Families who coerce their children into a forced marriage could face up to five years in jail under legislation to be announced by the Prime Minister this week. The new law will criminalise the practice, which occurs in some ethnic communities. Forcing someone into wedlock would become a criminal offence in its own right under the proposals.
Breaching an existing forced marriage civil protection order – which prevents a young person being made to marry against their will – would also be a criminal act, punishable by five years in prison.
The Home Office says the number of forced marriages is increasing and estimates that there are between 5,000 and 8,000 cases in England a year.

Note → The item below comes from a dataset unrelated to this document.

"on_each_pair's_order": {"agree": 0, "disagree": 1}, "mean_difference": 0.005, "mean_absolute_difference_as_percent_of_the_mean_size": 14.2, "mean_absolute_difference_in_changes_between_members_as_percent_of_their_mean_size": 262.5}, "RPBE against r²SCAN+rVV10": {"on_each_member's_sign": {"agree": 2, "disagree": 0}, "on_each_pair's_order": {"agree": 0, "disagree": 1}, "mean_difference": 0.355, "mean_absolute_difference_as_percent_of_the_mean_size": 48.0, "mean_absolute_difference_in_changes_between_members_as_percent_of_their_mean_size": 187.5}}}, {"quantity": "the reaction energy, in eV", "methods_and_checks": [{"for": ["at neighbouring atoms of two dimers in one row (bare Si and bare Si)"], "about": "Plane-wave PAW DFT on slabs in the DFT code, with no zero-point terms. A learned potential proposed the structures, r²SCAN+rVV10 converged them, and any other method is a single point on those. This sort of step missed our check against measurements. Against 5 measured activation energies of hydrides' and HCl's sticking on Si(001) and Ge(001), with zero-point terms added and the lowest of our mechanisms for each, r²SCAN+rVV10 was off by 0.35 eV on average (132% of their mean size), and too low in each. On the same structures the error was 0.32 eV (121%) in HSE06-D3(BJ), 0.25 eV (94%) in rev-vdW-DF2, 0.24 eV (88%) in RPBE. Of 4 differences over 0.3 eV between those cases, r²SCAN+rVV10 had the right sign in 4, and was off by 0.14 eV (30%) on average. An apparent activation energy of sticking is only a rough measure of the saddle's energy from the gas. RPBE has no dispersion term, so can put a state that dispersion binds, as it does a large adsorbed molecule, far too high. The methods' agreement is therefore also counted without it."}, {"for": ["at the two atoms of one dimer (bare Si and bare Si)"], "about": "Plane-wave PAW DFT on slabs in the DFT code, with no zero-point terms. A learned potential proposed the structures, r²SCAN+rVV10 converged them, and any other method is a single point on those. This sort of step missed our check against measurements. Against 5 measured activation energies of hydrides' and HCl's sticking on Si(001) and Ge(001), with zero-point terms added and the lowest of our mechanisms for each, r²SCAN+rVV10 was off by 0.35 eV on average (132% of their mean size), and too low in each. On the same structures the error was 0.32 eV (121%) in HSE06-D3(BJ), 0.25 eV (94%) in rev-vdW-DF2, 0.24 eV (88%) in RPBE. Of 4 differences over 0.3 eV between those cases, r²SCAN+rVV10 had the right sign in 4, and was off by 0.14 eV (30%) on average. An apparent activation energy of sticking is only a rough measure of the saddle's energy from the gas. RPBE has no dispersion term, so can put a state that dispersion binds, as it does a large adsorbed molecule, far too high. The methods' agreement is therefore also counted without it. A value “on a cluster” is a hybrid's on the slab, corrected to the named method on a cluster that is cut from it, and so isn't independent of that hybrid's."}], "members": [{"member": "at neighbouring atoms of two dimers in one row (bare Si and bare Si)", "r²SCAN+rVV10": -2.9, "HSE06-D3(BJ)": -2.78, "rev-vdW-DF2": -2.81, "RPBE": -2.47, "ωB97M-V": -3.23}, {"member": "at the two atoms of one dimer (bare Si and bare Si)", "r²SCAN+rVV10": -2.81, "CCSD(T) on a cluster": -2.71, "HSE06-D3(BJ)": -2.65, "rev-vdW-DF2": -2.54, "RPBE": -2.22, "ωB97M-V on a cluster": -2.83}], "agreement": {"margin": 0.03, "all methods but RPBE and CCSD(T) on a cluster and ωB97M-V on a cluster": {"on_each_member's_sign": {"agree": 2, "disagree": 0}, "on_each_pair's_order": {"agree": 1, "disagree": 0}}, "all methods": {"on_each_member's_sign": {"agree": 2, "disagree": 0}, "on_each_pair's_order": {"agree": 1, "disagree": 0}}, "HSE06-D3(BJ) against r²SCAN+rVV10": {"on_each_member's_sign": {"agree": 2, "disagree": 0}, "on_each_pair's_order": {"agree": 1, "disagree": 0}, "mean_difference": 0.14, "mean_absolute_difference_as_percent_of_the_mean_size": 4.9, "mean_absolute_difference_in_changes_between_members_as_percent_of_their_mean_size": 44.4}, "rev-vdW-DF2 against r²SCAN+rVV10": {"on_each_member's_sign": {"agree": 2, "disagree": 0}, "on_each_pair's_order": {"agree": 1, "disagree": 0}, "mean_difference": 0.18, "mean_absolute_difference_as_percent_of_the_mean_size": 6.3, "mean_absolute_difference_in_changes_between_members_as_percent_of_their_mean_size": 200.0}, "RPBE against r²SCAN+rVV10": {"on_each_member's_sign": {"agree": 2, "disagree": 0}, "on_each_pair's_order": {"agree": 1, "disagree": 0}, "mean_difference": 0.51, "mean_absolute_difference_as_percent_of_the_mean_size": 17.9, "mean_absolute_difference_in_changes_between_members_as_percent_of_their_mean_size": 177.8}}}]}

deposition rightly (44%), where always saying “no selectivity” gets 25. What follows comes from the same states as the rates above. The precursor's uptake is how often an empty site gains it for at least a second. Where the bound molecule stays that long, every collision is assumed to count, less any that a calculated saddle before that state turns back. Otherwise it's the collisions times the chance of its likeliest reaction that leaves its central atom there. It has a range where a product can fall back or carry that atom off, or where the whole molecule, if it ignored its neighbours, would fill most sites but leaves within a second, as the further step that uses that state up takes a second or no time. By our own criterion the inhibitor stays where a lone molecule takes the layer's form within 100 s at 100 Pa, and then can't return to the gas within a second. A form that loses an H to a metal, or an acidic one to a bare metallic nitride's N or a metal's adsorbed O (whose hop to the metal is assumed), stays instead unless it's over 0.2 eV uphill in free energy, with that H adsorbed or gone as H₂ at 0.1 Pa, and always where we lack the H's energy. The layer is then taken to be complete, unless heat removes one of its molecules, or takes one over the top of a scission on a metal, within a second, which may only thin it, and the precursor then has no rate. Where no form stays the surface is taken to be clean, and where only another form does, whose layer wasn't calculated, the precursor has no rate. A layer is full by our own cut-off on what a further molecule gains, and a missing molecule's site is as it was before the inhibitor came. Further bonds, cross-links and reactions of a molecule's leftover ligands are left out, and only a few sorts of loss were searched.", "the_inhibitor's_fate": {"Cu(111)": {"r²SCAN+rVV10": ["stays", "stays", "thins or decomposes"], "rev-vdW-DF2": ["stays", "stays", "thins or decomposes"], "optB88-vdW": ["stays", "stays", "thins or decomposes"]}, "SiOCH": {"r²SCAN+rVV10": ["reacts too slowly to stay", "reacts too slowly to stay", "reacts too slowly to stay"], "rev-vdW-DF2": ["reacts too slowly to stay", "reacts too slowly to stay", "reacts too slowly to stay"], "optB88-vdW": ["reacts too slowly to stay", "reacts too slowly to stay", "reacts too slowly to stay"], "HSE06-D3(BJ)": ["reacts too slowly to stay", "reacts too slowly to stay", "reacts too slowly to stay"], "ωB97M-V": ["reacts too slowly to stay", "reacts too slowly to stay", "reacts too slowly to stay"]}}, "log10_of_the_precursor's_uptake_on_Cu(111)_over_that_on_SiOCH": {"without the inhibitor": {"r²SCAN+rVV10": ["-2.3 to 0.7", "-4.2 to 1.4", "-5.4 to 1.8"], "rev-vdW-DF2": ["-7.3 to 1.5", "-8.1 to 2.0", "-8.7 to 2.3"], "optB88-vdW": ["-8.0 to 0.1", "-9.0 to 0.5", "-9.5 to 1.0"], "spread": [5.7, 4.8, 4.1]}}, "at_250_C": {"the inhibitor": "By r²SCAN+rVV10, on Cu(111) the inhibitor stays, and on SiOCH it reacts too slowly to stay. On Cu(111) heat breaks up a better-held molecule of the layer in very roughly 10^2 s (C₄H₉S* → C₄H₉* + S*, +1.4 eV), though its fragments may rejoin. What that leaves can differ from the calculated gap.", "without the inhibitor": "By r²SCAN+rVV10, on Cu(111) the precursor is taken up by reacting (HfCl₄ → HfCl₃* + Cl*), at about 10^-1 s⁻¹, or at about 10^4 s⁻¹ if that product, which can fall back, is used up at once. On SiOCH the precursor is taken up by reacting (O–H* + HfCl₄ → O–HfCl₃* + HCl), at about 10^3 s⁻¹. Its calculated uptake is left undecided between the two by all 3 methods.", "with a full layer wherever the inhibitor stays": "By r²SCAN+rVV10, on Cu(111) the precursor soon desorbs, and has no reaction of the searched sorts that leaves its central atom there. On SiOCH the precursor is taken up by reacting (O–H* + HfCl₄ → O–HfCl₃* + HCl), at about 10^3 s⁻¹.", "with one molecule missing from each such layer": "By r²SCAN+rVV10, on Cu(111) the precursor soon desorbs, and has no reaction of the searched sorts that leaves its central atom there. On SiOCH the precursor is taken up by reacting (O–H* + HfCl₄ → O–HfCl₃* + HCl), at about 10^3 s⁻¹."}}, "run_times": {"about": "Measured hours of all the calculations that this pair draws on, most of which other records share. A card is a GPU.", "programs": ["dft", "dft", "PET-MAD-S 1.6.0", "dft-python", "simple-dftd3 1.7"], "r²SCAN+rVV10": {"core_hours": 1003.38}, "rev-vdW-DF2": {"core_hours": 170.33}, "optB88-vdW": {"core_hours": 169.36}, "HSE06-D3(BJ)": {"core_hours": 0.17, "card_hours": 0.07}, "ωB97M-V": {"core_hours": 0.42, "card_hours": 0.13}, "searches, and other runs": {"core_hours": 800.49, "card_hours": 0.17}}}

Most involve families from Afghanistan, North and East Africa, India, Bangladesh, Iran, Iraq, Pakistan and Turkey. A source said: ‘The Government wants to be seen to be sending out the message to families within these communities that this kind of thing will not be tolerated any more. ‘The Prime Minister wants to stamp this out and feels that he will have the support of the public behind him.’

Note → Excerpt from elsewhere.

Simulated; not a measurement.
{"series": "on α-cristobalite SiO₂(101) with 4.9 single silanols per nm²: first ZrCl₄ binds at O–H and loses Cl as HCl; and in this step HY replaces the grafted group's Cl with Y, releasing HCl", "what_changes": "the molecule HY", "about": "These values are gathered from the members' own records, and the series may have further members that aren't given here. A pair of members is compared in the methods that have both. The methods disagree on it if two put it in opposite orders, each by more than any stated margin, and it's otherwise too close to tell if one is within that margin. Signs are counted likewise. A percentage is null where the mean size is within the margin. Agreement between methods doesn't show that they're right.", "quantities": [{"quantity": "the barrier from the lowest earlier minimum on the surface to the saddle, in eV", "methods_and_checks": ["Plane-wave PAW DFT on slabs in the DFT code, with no zero-point terms. A learned potential proposed the structures, r²SCAN+rVV10 converged them, and any other method is a single point on those. This sort of step missed our check against measurements. Against 4 measured apparent activation energies, of silanes with silica's OH and of water with Al–CH₃, with zero-point terms added, r²SCAN+rVV10 was off by 0.27 eV on average (31% of their mean size), and too low in 2. On the same structures the error was 0.26 eV (30%) in HSE06-D3(BJ), 0.28 eV (33%) in rev-vdW-DF2, 0.48 eV (56%) in RPBE. Of 5 differences over 0.3 eV between those cases, r²SCAN+rVV10 had the right sign in 3, and was off by 0.45 eV (55%) on average. One reference was measured in supercritical CO₂, and one is our slope through two measured rates. No barrier of a metal precursor, or on a nitride, was checked. As a rough test of energies, one molecule's ligand exchanges in r²SCAN+rVV10 released this share of a whole cycle's measured heat, which includes the film's condensation: 72% for Al₂O₃. RPBE has no dispersion term, so can put a state that dispersion binds, as it does a large adsorbed molecule, far too high. The methods' agreement is therefore also counted without it."], "members": [{"member": "H₂O", "r²SCAN+rVV10": 1.02, "HSE06-D3(BJ)": 1.02, "rev-vdW-DF2": 0.92, "RPBE": 0.83, "ωB97M-V": 1.01}, {"member": "NH₃", "r²SCAN+rVV10": 1.83, "HSE06-D3(BJ)": 1.84, "rev-vdW-DF2": 1.75, "RPBE": 1.69, "ωB97M-V": 1.95}], "agreement": {"margin": 0.03, "all methods but RPBE": {"on_each_member's_sign": {"agree": 2, "disagree": 0}, "on_each_pair's_order": {"agree": 1, "disagree": 0}}, "all methods": {"on_each_member's_sign": {"agree": 2, "disagree": 0}, "on_each_pair's_order": {"agree": 1, "disagree": 0}}, "HSE06-D3(BJ) against r²SCAN+rVV10": {"on_each_member's_sign": {"agree": 2, "disagree": 0}, "on_each_pair's_order": {"agree": 1, "disagree": 0}, "mean_difference": 0.005, "mean_absolute_difference_as_percent_of_the_mean_size": 0.4, "mean_absolute_difference_in_changes_between_members_as_percent_of_their_mean_size": 1.2}, "rev-vdW-DF2 against r²SCAN+rVV10": {"on_each_member's_sign": {"agree": 2, "disagree": 0}, "on_each_pair's_order": {"agree": 1, "disagree": 0}, "mean_difference": -0.09, "mean_absolute_difference_as_percent_of_the_mean_size": 6.3, "mean_absolute_difference_in_changes_between_members_as_percent_of_their_mean_size": 2.5}, "ωB97M-V against r²SCAN+rVV10": {"on_each_member's_sign": {"agree": 2, "disagree": 0}, "on_each_pair's_order": {"agree": 1, "disagree": 0}, "mean_difference": 0.055, "mean_absolute_difference_as_percent_of_the_mean_size": 4.6, "mean_absolute_difference_in_changes_between_members_as_percent_of_their_mean_size": 16.0}, "RPBE against r²SCAN+rVV10": {"on_each_member's_sign": {"agree": 2, "disagree": 0}, "on_each_pair's_order": {"agree": 1, "disagree": 0}, "mean_difference": -0.165, "mean_absolute_difference_as_percent_of_the_mean_size": 11.6, "mean_absolute_difference_in_changes_between_members_as_percent_of_their_mean_size": 6.2}}}, {"quantity": "the largest rise on the whole way from the reactants to the products, any desorption included, in eV", "methods_and_checks": ["Plane-wave PAW DFT on slabs in the DFT code, with no zero-point terms. A learned potential proposed the structures, r²SCAN+rVV10 converged them, and any other method is a single point on those. This sort of step missed our check against measurements. Against 4 measured apparent activation energies, of silanes with silica's OH and of water with Al–CH₃, with zero-point terms added, r²SCAN+rVV10 was off by 0.27 eV on average (31% of their mean size), and too low in 2. On the same structures the error was 0.26 eV (30%) in HSE06-D3(BJ), 0.28 eV (33%) in rev-vdW-DF2, 0.48 eV (56%) in RPBE. Of 5 differences over 0.3 eV between those cases, r²SCAN+rVV10 had the right sign in 3, and was off by 0.45 eV (55%) on average. One reference was measured in supercritical CO₂, and one is our slope through two measured rates. No barrier of a metal precursor, or on a nitride, was checked. As a rough test of energies, one molecule's ligand exchanges in r²SCAN+rVV10 released this share of a whole cycle's measured heat, which includes the film's condensation: 72% for Al₂O₃. RPBE has no dispersion term, so can put a state that dispersion binds, as it does a large adsorbed molecule, far too high. The methods' agreement is therefore also counted without it."], "members": [{"member": "H₂O", "r²SCAN+rVV10": 1.32, "HSE06-D3(BJ)": 1.25, "rev-vdW-DF2": 1.14, "RPBE": 0.85, "ωB97M-V": 1.26}, {"member": "NH₃", "r²SCAN+rVV10": 2.17, "HSE06-D3(BJ)": 2.13, "rev-vdW-DF2": 2.02, "RPBE": 1.69, "ωB97M-V": 2.12}], "agreement": {"margin": 0.03, "all methods but RPBE": {"on_each_member's_sign": {"agree": 2, "disagree": 0}, "on_each_pair's_order": {"agree": 1, "disagree": 0}}, "all methods": {"on_each_member's_sign": {"agree": 2, "disagree": 0}, "on_each_pair's_order": {"agree": 1, "disagree": 0}}, "HSE06-D3(BJ) against r²SCAN+rVV10": {"on_each_member's_sign": {"agree": 2, "disagree": 0}, "on_each_pair's_order": {"agree": 1, "disagree": 0}, "mean_difference": -0.055, "mean_absolute_difference_as_percent_of_the_mean_size": 3.2, "mean_absolute_difference_in_changes_between_members_as_percent_of_their_mean_size": 3.5}, "rev-vdW-DF2 against r²SCAN+rVV10": {"on_each_member's_sign": {"agree": 2, "disagree": 0}, "on_each_pair's_order": {"agree": 1, "disagree": 0}, "mean_difference": -0.165, "mean_absolute_difference_as_percent_of_the_mean_size": 9.5, "mean_absolute_difference_in_changes_between_members_as_percent_of_their_mean_size": 3.5}, "ωB97M-V against r²SCAN+rVV10": {"on_each_member's_sign": {"agree": 2, "disagree": 0}, "on_each_pair's_order": {"agree": 1, "disagree": 0}, "mean_difference": -0.055,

Earlier this year a report from the Government’s Forced Marriage Unit revealed that a five-year-old girl had become Britain’s youngest victim of forced marriage. She was just one of 400 children to receive assistance from the unit in 2011. More than a quarter of the 1,500 cases last year involved minors. Every year hundreds of young people are at risk of being taken abroad by their parents to be forced to marry against their will.